▸ **WORK TASK**:
Scan the records for the string "number", then copy each line that has it.

▸ **RAW DATA**:
Calculated properties

Calculations on the (10-10) Sc2S3 surface (R-3c) (t_film = 3.7 Å) with DFT-HSE06 yield an electron affinity (EA) of 3.54 eV.

With DFT-r2SCAN, we obtain for the (100) MgCd2Hg2S5 surface (Imm2) (t_film = 6.2 Å) an electron affinity (EA) of 4.29 eV.

Calculations on the (110) cubic Cs2NaFeCl6 surface (t_film = 7.3 Å) with DFT-HSE06 yield an electron affinity (EA) of 4.25 eV.

Calculations on the (001) alpha-NaSbS2 surface (t_film = 8.5 Å) with DFT-r2SCAN yield an electron affinity (EA) of 3.88 eV.

Calculations on the (001) Sr2SnS3 surface (C2/c) (t_film = 11.9 Å) with DFT-HSE06 yield an electron affinity (EA) of 1.38 eV.

With HSE12, we obtain for the (11-20) Pb4CdSTe4 surface (R-3m) (t_film = 8.8 Å) an electron affinity (EA) of 3.47 eV.

Calculations on an isolated sheet of NbS2H (R3m) (1-layer slab) with DFT (LDA) yield an electron affinity (EA) of 4.54 eV.

Calculations on the (11-20) Zn5Se3Te2 surface (R3m) (t_film = 8.2 Å) with DFT-HSE06 yield an electron affinity (EA) of 3.36 eV.

Calculations on the (010) InBNP surface (Cm) (t_film = 4.5 Å) with vdW-DF2 yield an electron affinity (EA) of 4.82 eV.

With DFT (LDA), we obtain for the (100) Rb5Cl4I surface (C2/m) (t_film = 6.8 Å) an electron affinity (EA) of 2.24 eV.

Calculations on the (10-10) Pb2Sn2S3Se surface (R-3m) (t_film = 3.6 Å) with DFT-PBEsol yield an electron affinity (EA) of 4.15 eV.

With MS2, we obtain for an isolated sheet of NiCl2 (P63mc) (number of layers: 3) an electron affinity (EA) of 4.80 eV.

Calculations on the (11-20) Pb2Cd2SnSe5 surface (R-3m) (t_film = 8.4 Å) with DFT-HSE06 yield an electron affinity (EA) of 3.52 eV.

With r²SCAN+D3(BJ), we obtain for an isolated sheet of ZnPS3 (R-3) (1-layer slab) an electron affinity (EA) of 3.60 eV.

With DFT (LDA), we obtain for an isolated sheet of MoTe2 (P63mc) (number of layers: 3) (remark: doubtful) an electron affinity (EA) of 4.09 eV. Measurements on MoTe2 (P63/mmc) find an electron affinity of 4.14 eV (film, 5.6 nm, UPS valence edge combined with the Tauc gap).

With DFT-r2SCAN, we obtain for the (100) CdZnSSe surface (Pmn21) (t_film = 8.1 Å) an electron affinity (EA) of 3.83 eV.

With DFT-PBEsol, we obtain for the (11-20) surface of Ga2Al2NP3 (P3m1) (7.3 Å film) an electron affinity (EA) of 3.84 eV.

With DFT-HSE06, we obtain for the (010) BaV2O6 surface (C2/m) (t_film = 5.6 Å) an electron affinity (EA) of 3.47 eV.

Calculations on the (010) K2HgTe2 surface (C2/m) (t_film = 10.6 Å) with HISS yield an electron affinity (EA) of 2.52 eV.

Calculations on the (100) AgSbS2 surface (Pnma) (t_film = 12.4 Å) with DFT-r2SCAN yield an electron affinity (EA) of 4.84 eV.

Calculations on a neutral vacant fluorine site (Va_F) (next to 2 Ni) in a sheet of NiBi2F8 (supercell size: 33 atoms) with r²SCAN+rVV10 (remark: doubtful) yield an electron affinity (EA) of 4.61 eV.

Calculations on the (010) SrSnS2 surface (Pmn21) (t_film = 11.8 Å) with DFT-r2SCAN yield an electron affinity (EA) of 1.89 eV.

With r²SCAN+rVV10, we obtain for the (11-20) surface of HgZn2Se2Te (P3m1) (4.2 Å film) an electron affinity (EA) of 3.59 eV.

With WC, we obtain for the (100) tetragonal CsAuBr3 perovskite surface (t_film = 7.6 Å) an electron affinity (EA) of 5.06 eV.

With HSE12, we obtain for the (100) CuAl2AsSe2 surface (I-4m2) (t_film = 3.9 Å) an electron affinity (EA) of 3.49 eV.

With HSE06+D3, we obtain for a sheet of CuC4NH3I (P-1) (1 layer) an electron affinity (EA) of 3.25 eV.

Calculations on iodine at the chlorine position (I_Cl) in a sheet of HfS2Cl2 (on 1 of 12 sublattice sites) with HSE03 yield an electron affinity (EA) of 4.05 eV.

With r²SCAN+D4, we obtain for the (11-20) LuBiO3 surface (R3c) (t_film = 8.8 Å) an electron affinity (EA) of 3.21 eV.

Calculations on an isolated sheet of PdSe6I2 with rVV10 yield an electron affinity (EA) of 4.70 eV.

With DFT-PBEsol, we obtain for the (100) PbSn4Se5 surface (C2/m) (t_film = 18.3 Å) (remark: doubtful: the cells may differ in a second way, such as a distortion that only some of them made, so their differences needn't come from the stated change) an electron affinity (EA) of 4.40 eV.

With DFT-HSE06, we obtain for the (100) AcZnAsO surface (P4/nmm) (t_film = 4.1 Å) an electron affinity (EA) of 2.91 eV.

Calculations on the (001) surface of Ba5Sb4 (Cmce) (18.0 Å film) with DFT (LDA) yield an electron affinity (EA) of 1.47 eV.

▸ **ANSWER TO THIS EXERCISE**:
With MS2, we obtain for an isolated sheet of NiCl2 (P63mc) (number of layers: 3) an electron affinity (EA) of 4.80 eV.
With DFT (LDA), we obtain for an isolated sheet of MoTe2 (P63mc) (number of layers: 3) (remark: doubtful) an electron affinity (EA) of 4.09 eV. Measurements on MoTe2 (P63/mmc) find an electron affinity of 4.14 eV (film, 5.6 nm, UPS valence edge combined with the Tauc gap).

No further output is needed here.